Mark wrote his Gospel originally in Greek. Probably very bad Greek. He may not have been all that well educated. But that line uses two words to describe the women’s feelings - tremblore and ekstasis. You can recognize the English word tremble in that. Ekstasis is a very interesting word. It transliterates in the English language as ecstasy. For us ecstasy is a feeling of tremendous euphoria, which would’ve made a lot of sense. If they were told that Jesus was alive, they would have been filled with fear because that had never happened before in the history of the human race. And the question would be, “Oh, my God, what now?” But they might have also believed so strongly that he really was alive, that they would have been filled with sudden ecstasy. But when St. Jerome translated this Greek into Latin, he took a step back. He translated the Greek word tremblore with the Latin word tremblore. When he got to the next word, ekstasis, he used pavis instead. I looked up in a couple of places to find out if pavis had multiple meanings, but it doesn’t. It always means just fear. So, our English expression fear and trembling comes right from there. St. Jerome says that St. Mark said, “The women ran away in fear and trembling.” So, which was it? Were they just trembling with fear? Or were they trembling with excitement? Or neither of them? Or both of them? Or something else? That’s why I asked you what you felt when you heard the story because not everybody felt the same thing.
You know, we’re going to wake up on Monday morning and it's going to be the same old world. The same old war. The same old violence. The same old trouble in our communities. The same old bothersome relatives. The same old difficult children. The same old annoying job. It’s the same old, same old. And so, what has changed?
If we look at our lives under the aspect of the resurrection of Christ, we might be tempted to say, “Oh, my God, everything is changed!” Or we might say, “Aargh!
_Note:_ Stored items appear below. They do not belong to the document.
Machine-learning estimates, not calculations

ML-predicted HSE06 run on bixbyite Y2O3, B atom at an interstitial site in the +1 charge state finished: migration enthalpy = 1.57 eV
ML-predicted HSE06 run on rhombohedral LaAlO3, one Be atom in an interstitial position and the Ge-on-La substitution side by side (remark: shallow levels aren't counted) finished: transition level above valence band (+1/-1) = 4.33 eV
surrogate HSE06 run on zinc-blende SiGe (F-43m), 1NN complex of one N atom in an interstitial position with Sn substituting for Ge, an ordered alloy (remark: shallow levels aren't counted) finished: ε(0/-1) above the valence band maximum = 0.62 eV
ML-estimated HSE06 run on InGaZnO4 (P2/m), nearest-neighbor pair of P in place of one Ga atom and Hf at an In site, an ordered alloy (remark: shallow levels aren't counted) finished: +3/+1 level relative to the VBM = 2.64 eV
ML-HSE06 run on wurtzite AlN (P63mc), Li substituting for Al and Nb substituting for Al on neighbouring sites finished: binding energy (positive if they attract) (Li_Al(-2) + Nb_Al(+2) → Li_Al–Nb_Al(0)) = 2.39 eV
surrogate HSE06 run on Hf0.5Zr0.5O2 in hafnia's polar orthorhombic form, with Hf and Zr in alternate (001) planes, C_i-Cu_i pair (remark: shallow levels aren't counted) finished: +1/-1 charge-state transition energy above the VBM = 3.45 eV
ML-estimated r2SCAN run on β-Si3N4, mobile interstitial Pt with charge +2 finished: migration barrier = 0.64 eV
estimated HSE06 run on polar orthorhombic HfO2, N_O-V_O complex finished: pair binding energy (N_O(-1) + v_O(0) → N_O–v_O(-1)) = 0.12 eV
ML-HSE06 run on AlAs (F-43m), C migration by the vacancy mechanism, zinc-blende, on As's site, paired with a vacancy of As, charge +2 finished: migration barrier = 2.39 eV
ML-estimated HSE06 run on wurtzite GaN, W on the Ga site paired with a Mn interstitial finished: binding energy at E_F = the valence band's top = -2.97 eV
ML-estimated HSE06 run on 3C-SiC, nearest-neighbor pair of a Si vacancy and Cl substituting for C finished: energy released by the reaction Cl_C(+1) + v_Si(-1) → Cl_C–v_Si(0) = 5.05 eV
ML-HSE06 run on monoclinic ZrO2 (P21/c), nearest-neighbor pair of a Ge atom occupying a Zr site and Ba in place of one Zr atom (remark: shallow levels aren't counted) finished: -2/-4 level relative to the VBM = 4.3 eV
ML-HSE06 run on zinc-blende GaSb, interstitial Pd atoms with charge 0 finished: kinetic barrier to long-range diffusion = 0.25 eV
surrogate HSE06 run on hafnon (HfSiO4), V_Si-Mn_i complex finished: fixed-charge binding energy for v_Si(0) + Mn_i(+3) → v_Si–Mn_i(+3) = 4.18 eV
ML-estimated HSE06 run on silicon, Sn on Si's site next to interstitial Fe finished: reaction energy gain for Sn_Si(0) + Fe_i(0) → Sn_Si–Fe_i(0) = -0.01 eV
ML-estimated HSE06 run on rock-salt MgO, B_Mg-Cl_i complex finished: binding energy (positive if they attract) (B_Mg(-1) + Cl_i(-1) → B_Mg–Cl_i(-2)) = 1.95 eV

Machine-learning estimates, not calculations

orthorhombic bismuth indate (010) with a pyrite-type palladium diarsenide (110) overlayer
functional: estimated r2SCAN+rVV10
remark: this method failed a lab check: work of separation
work of separation: 1.07 J/m²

Everything has changed now. I have to be different.” Or we might say, “Everything has changed. I don’t understand. I just don’t understand.” And no matter which of those things you say. If you say, “Oh, my God, everything is changed,” God whispers to you, “Yes, it is.” If you say, in sadness, “Oh my God, everything is changed, now I have to change,” God will say, “Yes, it is and yes, you do.” And if you’re angry about it all and confused and say, “Everything has changed,” God will say, “Yes, yes, it is.” “And I’m very confused,” and he will say, “Yes, yes you are”. “But what should I do?” “That’s up to you.”